Hidden anomalous Hall effect in Sr2RuO4 with chiral superconductivity dominated by the Ru dxy orbital

The polar Kerr effect in superconducting Sr2RuO4 implies finite ac anomalous Hall conductivity. Since intrinsic anomalous Hall effect (AHE) is not expected for a chiral superconducting pairing developed on the single Ru dxy orbital, multiorbital chiral pairing actively involving the Ru dxz and dyz orbitals has been proposed as a potential mechanism. Here we propose that AHE could still arise even if the chiral superconductivity is predominantly driven by the dxy orbital.
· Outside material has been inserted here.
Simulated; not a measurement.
{"material": "amorphous SiO₂/largely crystalline HfO₂ with an oxide layer of 75% Ge and 25% Ta", "family": "dipole layers between amorphous silica and largely crystalline hafnia", "design": {"dopant": "Ta", "codopant": "Ge", "share": 75}, "added_cations_1e14_per_cm2": {"Ge": 5.44, "Ta": 1.81}, "method": "Learned potentials made this structure. NEP89 quenched the two films, and PET-MAD relaxed them, and then, with every mass set to 25 u, melted the middle of the stack at 5000 K, held it at 3200 K for 4.5 ps, cooled it to 1400 K in 9 ps and then to 100 K, and relaxed it. r²SCAN at 500 eV (PAW, Γ point, dipole correction) then relaxed it for up to 12 steps, towards 0.12 eV/Å. Atoms tagged 0 stayed where the potentials put them, and those tagged 2 moved as one body. The undoped stacks' and crystalline oxides' values were calculated beforehand in the DFT code, with the same PAW files. A threshold shift is the vacuum step of a blank, which is the same stack with a layer of HfO₂, less this stack's.", "check_against_measurements": "This method missed its check: for six elements, differences between mean shifts were 0.32 V off, where 0.25 was allowed and predicting no change gives 0.44. That supports a large change's direction, and not its size. The other quantities are unchecked. No measured shift was compared for Ge.", "limits": "There is no silicon channel, gate metal or fixed charge, and the layer was put at the interface by hand. The potentials have no explicit long-range electrostatics. PET-MAD's energies favour large dipoles more than r²SCAN's do, so it probably exaggerates differences between layers. The slab's free faces can set its gap. The melt's height is fixed by an assumed volume for each oxide, which the added thickness mostly repeats.", "note": "This is one small glass. Its step scatters from glass to glass by 0.6 to 1.2 V, depending on the layer, so only the mean of many is a prediction. A state's shares are as the DFT code divides it among the atoms, and another division would give other shares.", "zero_of_the_shifts": "The blank only adds HfO₂ to HfO₂, which should shift nothing, yet its vacuum step lies 0.26 ± 0.05 V from that of the stack with no layer, for an unknown cause. So the zero of these shifts is unsure by about that much, and those from the blank were mostly more negative than the measured ones. This layer's mean shift is negative from the blank and positive from the stack with no layer, so the calculation doesn't show which way it moves a threshold.", "threshold_shift_of_all_cells_V": {"mean": -0.209, "standard_error": 0.072, "cells": 126, "mean_from_the_stack_with_no_layer": 0.06}, "r2SCAN": {"vacuum_step_hafnia_less_silica_eV": -1.117, "slab_gap_eV": 3.83, "highest_filled_state_shares": {"O": 0.95, "Si": 0.01, "Hf": 0.02, "Ta": 0.0, "Ge": 0.02}, "lowest_empty_state_shares": {"O": 0.37, "Si": 0.01, "Hf": 0.04, "Ta": 0.5, "Ge": 0.07}, "threshold_shift_V": -0.301, "largest_force_left_eV_per_angstrom": 0.061, "dopants": {"Ge": {"effective_coordination_number": 4.09, "oxygen_bond_angstrom": 1.762, "share_of_its_oxygens_on_Si": 0.55, "share_of_its_oxygens_on_Hf": 0.36}, "Ta": {"effective_coordination_number": 5.41, "oxygen_bond_angstrom": 1.98, "share_of_its_oxygens_on_Si": 0.5, "share_of_its_oxygens_on_Hf": 0.33}}, "Si_O_Si_bridges": 40, "oxygens_on_one_Si": 18, "O_O_bonds": 0}, "structure_from_the_learned_potentials": {"cell_angstrom": [10.5, 10.5, 29.0], "elements": "O O O O O O Si O O O O O Si Si O O Si O O Si O O Si Si O O O Si O Si Si O O O O O Si O O O Si O O Si Si Si O Si Si Si Si Si O O Si Si O O O O O Si O O Si O O O O O O O Hf O Hf Hf O Hf Hf Hf O Hf O O O O O O O Hf Hf O Hf Hf O O O O Hf O O O Hf O O O O Hf O O O O O Hf O O O Hf Hf Hf O Hf O O O Hf Hf O O O O O O O O O O Hf Hf O O O Hf O O O Ta O O Ge O O Ge O O O Ge Ta O O O Ge O Ge O O O Ge O", "tags": "1101110100001111010000111111010101100110101000101111100111111001100000012111212122221221212121112122112121121112211121111222212211221222212111221111111111111111111111111", "positions_angstrom": [[8.874, 4.188, 11.251], [2.156, 0.275, 12.57], [5.738, 10.232, 6.178], [4.293, 9.182, 12.425], [3.378, 6.53, 13.615], [4.65, 2.023, 9.864], [6.43, 6.566, 7.406], [0.255, 6.062, 11.505], [1.25, 0.537, 7.291], [0.655, 1.933, 5.17], [3.642, 8.702, 6.616], [6.142, 5.999, 8.928], [6.035, 4.333, 14.849], [5.1, 6.788, 9.906], [10.072, 1.27, 8.943], [6.083, 0.677, 11.51], [0.728, 7.141, 7.807], [2.178, 1.893, 9.373], [9.621, 7.134, 5.26], [8.644, 1.46, 8.145], [10.139, 5.967, 7.564], [3.02, 0.403, 5.498], [4.679, 6.024, 12.781], [1.197, 2.121, 15.638], [7.15, 9.282, 12.497], [8.397, 1.597, 11.84], [9.909, 8.452, 11.924], [3.131, 7.186, 15.079], [0.461, 9.756, 5.065], [5.73, 8.542, 12.073], [0.999, 1.764, 8.327], [4.484, 5.911, 11.154], [2.16, 6.698, 7.154], [0.737, 7.497, 9.426], [6.442, 3.265, 11.292], [4.944, 6.432, 6.692], [1.363, 0.512, 5.674], [7.938, 2.462, 9.271], [8.656, 10.426, 13.762], [7.773, 0.113, 7.919], [3.526, 0.986, 9.414], [8.379, 9.39, 5.748], [0.452, 0.697, 14.985], [7.14, 9.61, 6.806], [4.124, 10.233, 6.555], [3.674, 7.267, 7.327], [4.093, 2.425, 12.342], [10.28, 2.947, 6.155], [0.563, 7.599, 11.051], [7.361, 0.554, 12.63], [2.864, 9.582, 11.738], [7.971, 2.867, 10.869], [10.131, 4.601, 13.596], [0.056, 8.493, 7.211], [9.87, 8.713, 5.759], [5.314, 2.102, 11.322], [9.972, 2.685, 15.462], [1.947, 8.262, 11.593], [5.214, 4.695, 13.504], [4.57, 7.926, 15.695], [1.429, 3.501, 16.702], [9.252, 5.818, 6.208], [8.962, 2.128, 6.693], [5.848, 8.088, 10.534], [9.539, 5.292, 12.253], [9.746, 4.379, 5.564], [3.961, 7.389, 8.922], [6.796, 8.162, 7.469], [7.65, 5.815, 6.613], [4.055, 0.388, 8.049], [0.745, 3.134, 7.471], [3.231, 10.174, 10.291], [5.237, 6.682, 22.405], [9.101, 4.136, 19.537], [5.265, 0.391, 18.731], [8.854, 5.698, 18.234], [5.236, 2.798, 23.878], [7.014, 8.307, 19.739], [3.487, 4.094, 23.508], [1.825, 0.396, 18.6], [1.737, 2.799, 23.88], [6.988, 9.346, 23.506], [10.487, 0.316, 22.12], [6.987, 2.845, 21.924], [9.13, 7.698, 17.753], [5.24, 8.051, 23.876], [5.237, 10.491, 23.93], [3.38, 6.667, 18.397], [3.485, 2.844, 21.923], [3.443, 9.988, 15.994], [3.487, 9.345, 23.506], [9.022, 9.488, 19.798], [6.985, 4.095, 23.508], [0.08, 2.853, 19.862], [5.177, 9.36, 20.049], [3.546, 1.546, 18.55], [3.487, 0.317, 22.116], [1.706, 9.429, 19.976], [8.735, 6.681, 22.406], [10.49, 8.095, 21.919], [1.71, 6.99, 20.361], [8.709, 1.733, 20.281], [10.487, 9.342, 23.507], [1.77, 1.641, 20.315], [3.488, 5.567, 22.119], [0.461, 5.996, 18.255], [5.287, 1.708, 20.335], [1.737, 6.681, 22.404], [0.0, 1.407, 18.394], [7.436, 8.026, 15.044], [6.912, 1.79, 18.446], [8.738, 8.05, 23.877], [8.737, 10.492, 23.935], [7.056, 3.199, 19.827], [5.352, 6.889, 20.206], [3.531, 9.59, 18.067], [10.488, 2.842, 21.926], [8.565, 0.512, 18.54], [0.086, 8.045, 19.648], [3.534, 3.051, 19.815], [0.82, 8.995, 17.754], [5.238, 1.432, 22.405], [3.488, 8.094, 21.921], [1.737, 5.24, 23.931], [5.237, 5.241, 23.932], [5.18, 5.61, 18.603], [1.737, 1.431, 22.408], [8.738, 2.8, 23.881], [5.226, 4.213, 20.1], [5.343, 0.309, 16.572], [8.733, 5.241, 23.934], [6.986, 5.567, 22.118], [2.466, 6.048, 16.008], [6.991, 8.095, 21.92], [1.737, 8.049, 23.875], [6.99, 0.319, 22.118], [1.738, 10.49, 23.933], [3.381, 8.167, 19.769], [10.486, 4.095, 23.51], [9.159, 10.16, 16.629], [6.398, 7.26, 17.821], [8.677, 6.887, 20.112], [8.739, 1.432, 22.409], [10.485, 5.567, 22.12], [5.88, 5.584, 15.908], [3.781, 4.224, 18.023], [8.768, 8.275, 13.497], [4.039, 0.646, 14.522], [2.139, 0.966, 16.558], [6.137, 1.452, 15.497], [6.979, 9.769, 18.38], [2.079, 2.628, 14.341], [9.184, 4.198, 14.998], [9.087, 5.262, 16.327], [7.024, 4.733, 18.405], [5.418, 3.047, 15.62], [10.046, 8.634, 16.595], [2.027, 5.065, 17.621], [10.061, 8.17, 14.89], [6.492, 1.238, 13.82], [7.556, 4.015, 14.392], [6.226, 7.326, 16.041], [7.824, 1.575, 16.054], [9.232, 0.855, 15.211], [1.706, 4.036, 19.443], [5.8, 7.19, 12.978], [8.55, 6.482, 12.88], [3.056, 1.536, 13.41], [2.326, 8.578, 15.108]]}, "structure_after_r2SCAN": {"cell_angstrom": [10.5, 10.5, 29.0], "elements": "O O O O O O Si O O O O O Si Si O O Si O O Si O O Si Si O O O Si O Si Si O O O O O Si O O O Si O O Si Si Si O Si Si Si Si Si O O Si Si O O O O O Si O O Si O O O O O O O Hf O Hf Hf O Hf Hf Hf O Hf O O O O O O O Hf Hf O Hf Hf O O O O Hf O O O Hf O O O O Hf O O O O O Hf O O O Hf Hf Hf O Hf O O O Hf Hf O O O O O O O O O O Hf Hf O O O Hf O O O Ta O O Ge O O Ge O O O Ge Ta O O O Ge O Ge O O O Ge O", "tags": "1101110100001111010000111111010101100110101000101111100111111001100000012111212122221221212121112122112121121112211121111222212211221222212111221111111111111111111111111", "positions_angstrom": [[9.052, 4.164, 11.171], [2.365, 0.147, 12.674], [5.738, 10.232, 6.178], [4.514, 9.14, 12.423], [3.647, 6.444, 13.588], [4.736, 2.042, 9.835], [6.43, 6.566, 7.406], [0.503, 5.994, 11.429], [1.25, 0.537, 7.291], [0.655, 1.933, 5.17], [3.642, 8.702, 6.616], [6.142, 5.999, 8.928], [6.355, 4.209, 14.756], [5.124, 6.804, 9.888], [10.076, 1.264, 8.94], [6.319, 0.611, 11.35], [0.728, 7.141, 7.807], [2.201, 1.876, 9.362], [9.621, 7.134, 5.26], [8.644, 1.46, 8.145], [10.139, 5.967, 7.564], [3.02, 0.403, 5.498], [4.932, 5.96, 12.734], [1.52, 1.96, 15.656], [7.391, 9.219, 12.387], [8.619, 1.554, 11.731], [10.144, 8.403, 11.858], [3.45, 7.04, 15.074], [0.461, 9.756, 5.065], [5.939, 8.507, 12.01], [0.999, 1.764, 8.327], [4.601, 5.887, 11.135], [2.16, 6.698, 7.154], [0.829, 7.513, 9.396], [6.606, 3.209, 11.298], [4.944, 6.432, 6.692], [1.363, 0.512, 5.674], [7.97, 2.495, 9.231], [8.952, 10.348, 13.646], [7.773, 0.113, 7.919], [3.582, 1.015, 9.419], [8.379, 9.39, 5.748], [0.766, 0.523, 15.061], [7.14, 9.61, 6.806], [4.124, 10.233, 6.555], [3.674, 7.267, 7.327], [4.319, 2.29, 12.328], [10.28, 2.947, 6.155], [0.782, 7.545, 11.016], [7.607, 0.471, 12.487], [3.068, 9.521, 11.752], [8.127, 2.854, 10.83], [10.423, 4.464, 13.46], [0.056, 8.493, 7.211], [9.87, 8.713, 5.759], [5.503, 2.022, 11.252], [10.317, 2.563, 15.38], [2.189, 8.184, 11.531], [5.517, 4.644, 13.442], [4.908, 7.76, 15.645], [1.763, 3.313, 16.742], [9.252, 5.818, 6.208], [8.962, 2.128, 6.693], [5.923, 8.097, 10.459], [9.788, 5.22, 12.176], [9.746, 4.379, 5.564], [3.961, 7.389, 8.922], [6.796, 8.162, 7.469], [7.65, 5.815, 6.613], [4.055, 0.388, 8.049], [0.745, 3.134, 7.471], [3.378, 10.223, 10.345], [5.749, 6.469, 22.315], [9.581, 3.923, 19.409], [5.745, 0.187, 18.643], [9.316, 5.517, 18.129], [5.748, 2.585, 23.788], [7.484, 8.085, 19.66], [3.999, 3.881, 23.418], [2.279, 0.201, 18.539], [2.249, 2.586, 23.791], [7.5, 9.132, 23.416], [10.999, 0.102, 22.03], [7.499, 2.631, 21.834], [9.543, 7.518, 17.634], [5.751, 7.837, 23.786], [5.749, 10.277, 23.84], [3.853, 6.455, 18.324], [3.997, 2.63, 21.834], [3.831, 9.824, 15.948], [3.999, 9.131, 23.416], [9.5, 9.256, 19.755], [7.497, 3.881, 23.418], [0.568, 2.673, 19.78], [5.642, 9.153, 19.964], [4.023, 1.342, 18.467], [3.999, 0.103, 22.027], [2.188, 9.208, 19.888], [9.247, 6.467, 22.316], [11.002, 7.882, 21.83], [2.211, 6.777, 20.273], [9.212, 1.54, 20.217], [10.999, 9.129, 23.417], [2.256, 1.443, 20.226], [4.0, 5.354, 22.029], [0.904, 5.834, 18.225], [5.79, 1.5, 20.239], [2.248, 6.467, 22.314], [0.462, 1.212, 18.325], [7.705, 7.929, 14.944], [7.426, 1.585, 18.359], [9.249, 7.836, 23.787], [9.248, 10.278, 23.845], [7.555, 2.998, 19.729], [5.851, 6.667, 20.118], [3.977, 9.39, 17.992], [11.0, 2.629, 21.836], [9.056, 0.286, 18.537], [0.575, 7.819, 19.561], [4.027, 2.842, 19.732], [1.188, 8.876, 17.673], [5.75, 1.218, 22.316], [4.0, 7.88, 21.832], [2.249, 5.027, 23.842], [5.748, 5.027, 23.843], [5.651, 5.389, 18.503], [2.249, 1.217, 22.318], [9.25, 2.586, 23.791], [5.719, 3.997, 19.997], [5.767, 0.123, 16.483], [9.245, 5.027, 23.844], [7.498, 5.353, 22.029], [2.846, 5.853, 15.978], [7.502, 7.882, 21.831], [2.248, 7.836, 23.785], [7.501, 0.105, 22.028], [2.25, 10.277, 23.844], [3.869, 7.964, 19.685], [10.998, 3.881, 23.42], [9.439, 10.028, 16.553], [6.803, 7.098, 17.742], [9.161, 6.67, 20.014], [9.251, 1.219, 22.319], [10.997, 5.354, 22.03], [6.235, 5.427, 15.866], [4.226, 4.013, 17.942], [9.026, 8.208, 13.436], [4.379, 0.536, 14.504], [2.54, 0.804, 16.512], [6.429, 1.31, 15.359], [7.454, 9.571, 18.344], [2.376, 2.5, 14.362], [9.518, 4.057, 14.887], [9.502, 5.142, 16.202], [7.5, 4.541, 18.303], [5.728, 2.915, 15.498], [10.406, 8.542, 16.503], [2.468, 4.873, 17.601], [10.355, 8.105, 14.786], [6.718, 1.1, 13.674], [7.877, 3.916, 14.292], [6.569, 7.173, 15.982], [8.119, 1.515, 15.845], [9.532, 0.738, 15.127], [2.197, 3.871, 19.433], [6.055, 7.133, 12.876], [8.825, 6.402, 12.83], [3.331, 1.408, 13.43], [2.638, 8.423, 15.138]]}, "run_times": ["melt and quench of 2 cells with the learned potential PET-MAD, 64 runs (169 atoms): 2,138 to 6,758 s each on 4 vCPUs (AMD EPYC, Intel Xeon).", "r²SCAN relaxation, 127 runs (169 atoms): 109 to 902 s each on 16 vCPUs (AMD EPYC, Intel Xeon).", "HSE06 single point, 4 runs (169 atoms): 449 to 876 s each on 16 vCPUs (AMD EPYC, Intel Xeon)."]}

This is demonstrated through two separate models which take into account subdominant orbitals in the Cooper pairing, one involving the oxygen px and py orbitals in the RuO2 plane, and another the dxz and dyz orbitals. In both models, finite orbital mixing between the dominant dxy and the other orbitals may induce interorbital pairing between them, and the resultant states support intrinsic AHE, with Kerr rotation angles that could potentially reconcile with the experimental observation. Our proposal therefore sheds new light on the microscopic pairing in Sr2RuO4. We also show that intrinsic Hall effect is generally absent for nonchiral states such as S+iD, D+iP, and D+iG, which provides a clear constraint on the symmetry of the superconducting order in this material.